China has raised the turnover threshold for merger control filing, as per the latest announcement by the Chinese State Council. The new rule, effective from January 22, 2024, mandates that mergers must be filed with the Anti-monopoly Bureau under the State Administration for Market Regulation (SAMR) for review if they meet certain turnover conditions.
The combined global turnover of all merging firms must exceed RMB 12 billion, up from the previous RMB 10 billion. Additionally, at least two of these firms must each have a turnover within China exceeding RMB 800 million, doubled from the previous RMB 400 million.
Alternatively, if the combined turnover within China for all merging firms exceeds RMB 4 billion, doubled from RMB 2 billion, and at least two firms each have a turnover within China over RMB 800 million, a filing is necessary.
This is the first change to the turnover threshold since 2008. It aligns with the new China anti-monopoly law (AML) and is designed to balance regulation of transactions that could lessen competition with the need to reduce the compliance burden on corporations.

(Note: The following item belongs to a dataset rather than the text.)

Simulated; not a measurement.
{"material": "amorphous Si₈₅Y₁₅ oxide", "family": "silicate, aluminate and oxynitride glasses", "design": {"Al": 0, "Mg": 0, "Sr": 0, "La": 0, "Y": 15, "Sc": 0, "Ta": 0, "Ti": 0, "nitrogen": 0}, "nominal_atomic_percent": {"Si": 29.06, "Y": 5.13, "O": 65.81}, "method": "One small cell of this glass, which a learned potential quenched from the melt. r²SCAN in the DFT code relaxed the atoms without spin, in a cell whose volume the potential had set, and HSE06 was run on the result. A gap lies between a cell's highest filled and lowest empty levels at Γ, so tail and defect states count. The formation energy is from the elements' crystals and O₂ and N₂ molecules, with no correction. The quench is many orders of magnitude faster than any real melt's, and the glass has no hydrogen or pores, so a deposited film may be denser or lighter. This composition may crystallise or unmix when it is really melted.", "check_against_measurements": "None of these values has been checked against measurements.", "atoms_in_the_cell": {"O": 52, "Si": 23, "Y": 4}, "shows_crystalline_order": false, "formation_energy_ev_per_atom": -3.036, "r2scan_gap_ev": 5.112, "hse06_gap_ev": 6.22, "relaxation": {"converged": true, "steps": 7, "energy_change_ev": -0.109, "largest_force_left_ev_per_angstrom": 0.055}, "structure_from_the_learned_potential": {"cubic_cell_side_angstrom": 10.617, "positions_angstrom": {"O": [[7.95, 2.217, 3.636], [6.028, 5.534, 4.072], [1.731, 3.349, 6.851], [10.532, 3.865, 8.817], [5.824, 0.91, 4.652], [3.421, 6.459, 10.24], [8.943, 8.71, 0.092], [0.757, 3.351, 2.733], [3.096, 0.838, 4.443], [4.768, 0.759, 9.613], [9.242, 6.233, 1.843], [9.664, 8.308, 3.539], [8.032, 3.27, 8.339], [7.505, 7.709, 8.727], [6.641, 9.176, 6.815], [0.993, 8.695, 0.779], [0.248, 7.851, 9.069], [4.16, 2.551, 6.091], [7.18, 6.77, 6.25], [0.967, 9.662, 7.375], [2.051, 5.224, 1.506], [1.357, 7.135, 6.829], [4.574, 8.893, 8.575], [2.292, 0.811, 8.908], [9.746, 3.479, 6.34], [3.682, 3.015, 8.637], [9.683, 0.126, 2.249], [4.368, 10.491, 6.526], [3.09, 2.156, 0.517], [0.52, 6.089, 3.587], [6.32, 9.383, 10.451], [4.689, 5.657, 1.828], [9.115, 2.618, 0.135], [8.575, 5.091, 10.201], [7.11, 4.634, 1.815], [8.647, 5.948, 4.345], [2.569, 8.729, 4.576], [2.999, 7.602, 2.025], [9.34, 8.21, 6.898], [10.607, 10.413, 9.673], [3.601, 9.408, 0.272], [7.054, 6.978, 0.581], [2.637, 4.692, 3.968], [2.366, 10.24, 2.408], [4.301, 7.738, 6.429], [7.278, 4.238, 5.952], [8.374, 10.385, 4.531], [7.734, 1.677, 6.247], [0.517, 10.404, 4.352], [4.992, 3.278, 2.843], [0.086, 1.487, 7.662], [3.568, 5.132, 6.967]], "Si": [[7.727, 7.98, 7.149], [0.268, 3.079, 7.425], [9.06, 3.668, 9.558], [5.693, 4.697, 2.672], [3.333, 6.209, 1.19], [5.014, 9.081, 6.967], [3.333, 3.534, 7.126], [4.84, 9.801, 9.933], [8.178, 3.154, 6.719], [3.436, 1.74, 9.632], [0.271, 8.177, 7.451], [2.479, 8.994, 1.355], [7.985, 5.703, 0.953], [9.629, 6.714, 3.336], [7.27, 5.614, 5.135], [7.468, 1.143, 4.716], [4.423, 1.077, 5.453], [7.461, 8.232, 10.256], [10.476, 8.913, 10.27], [1.386, 4.838, 2.956], [2.095, 10.131, 4.045], [9.694, 9.957, 3.638], [0.861, 0.306, 8.407]], "Y": [[9.472, 2.23, 2.16], [2.8, 6.674, 5.077], [3.194, 6.883, 8.228], [3.067, 2.496, 2.595]]}}, "structure_relaxed_by_dft": {"cubic_cell_side_angstrom": 10.617, "positions_angstrom": {"O": [[7.96, 2.192, 3.611], [6.088, 5.559, 4.064], [1.746, 3.273, 6.843], [10.554, 3.908, 8.772], [5.833, 0.89, 4.646], [3.411, 6.435, 10.27], [8.895, 8.778, 0.141], [0.76, 3.356, 2.774], [3.112, 0.837, 4.401], [4.757, 0.734, 9.606], [9.246, 6.268, 1.825], [9.705, 8.33, 3.532], [8.065, 3.313, 8.309], [7.557, 7.756, 8.726], [6.606, 9.16, 6.816], [0.957, 8.655, 0.767], [0.123, 7.871, 9.071], [4.173, 2.502, 6.099], [7.185, 6.764, 6.265], [0.936, 9.671, 7.394], [2.145, 5.12, 1.554], [1.334, 7.135, 6.884], [4.53, 8.872, 8.571], [2.283, 0.819, 8.886], [9.766, 3.449, 6.301], [3.694, 3.003, 8.644], [9.722, 0.138, 2.276], [4.33, 10.444, 6.496], [3.087, 2.124, 0.507], [0.551, 6.121, 3.548], [6.267, 9.356, 10.457], [4.73, 5.737, 1.865], [9.165, 2.638, 0.087], [8.605, 5.119, 10.18], [7.133, 4.663, 1.796], [8.696, 5.968, 4.351], [2.56, 8.743, 4.608], [2.942, 7.579, 2.033], [9.329, 8.238, 6.843], [10.613, 10.432, 9.711], [3.55, 9.406, 0.27], [7.053, 6.982, 0.554], [2.63, 4.727, 4.032], [2.305, 10.19, 2.415], [4.298, 7.688, 6.442], [7.313, 4.234, 5.911], [8.38, 10.379, 4.549], [7.729, 1.685, 6.235], [0.523, 10.419, 4.401], [5.016, 3.333, 2.832], [0.029, 1.495, 7.707], [3.562, 5.082, 6.971]], "Si": [[7.729, 7.999, 7.136], [0.266, 3.068, 7.411], [9.092, 3.697, 9.533], [5.732, 4.746, 2.667], [3.337, 6.197, 1.22], [4.985, 9.048, 6.969], [3.337, 3.483, 7.124], [4.797, 9.778, 9.929], [8.201, 3.153, 6.7], [3.435, 1.721, 9.621], [0.237, 8.194, 7.465], [2.433, 8.966, 1.355], [7.999, 5.723, 0.925], [9.657, 6.74, 3.317], [7.317, 5.627, 5.128], [7.479, 1.143, 4.708], [4.431, 1.043, 5.438], [7.446, 8.252, 10.261], [10.427, 8.936, 10.284], [1.402, 4.824, 2.994], [2.087, 10.131, 4.05], [9.707, 9.976, 3.665], [0.831, 0.316, 8.422]], "Y": [[9.479, 2.23, 2.124], [2.755, 6.701, 5.101], [3.2, 6.796, 8.256], [3.106, 2.552, 2.559]]}}, "run_times": ["a learned potential's quench at 7 K/ps in LAMMPS, 4 melts to a run, 4 runs (398 to 400 atoms): 2,795 to 5,536 s each on 4 vCPUs (AMD EPYC, Intel Xeon).", "a learned potential's quench of 6 small cells in LAMMPS (79 atoms): 281 s on 4 vCPUs (AMD EPYC).", "r²SCAN relaxation, 6 runs (79 atoms): 19 to 45 s each on 16 vCPUs (AMD EPYC).", "r²SCAN single point, 6 runs (79 atoms): 5 to 10 s each on 16 vCPUs (AMD EPYC, Intel Xeon).", "HSE06 single point, 6 runs (79 atoms): 10 to 21 s each on 16 vCPUs (AMD EPYC, Intel Xeon)."]}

The new law also empowers SAMR to order a filing for transactions with anti-competitive impact, even if they fall below the threshold. This is significant in sectors like tech, where firms may strategically accept losses in exchange for market dominance. Penalties for not filing a qualifying deal have been increased to RMB 5 million from RMB 0.5 million. Transactions with anti-competitive effect could incur a penalty amounting to 1-10% of the previous fiscal year's turnover.
Companies with a market share of 15% or more are advised to regularly analyze their sales and expansion strategies to avoid triggering any anti-monopoly obligations or penalties.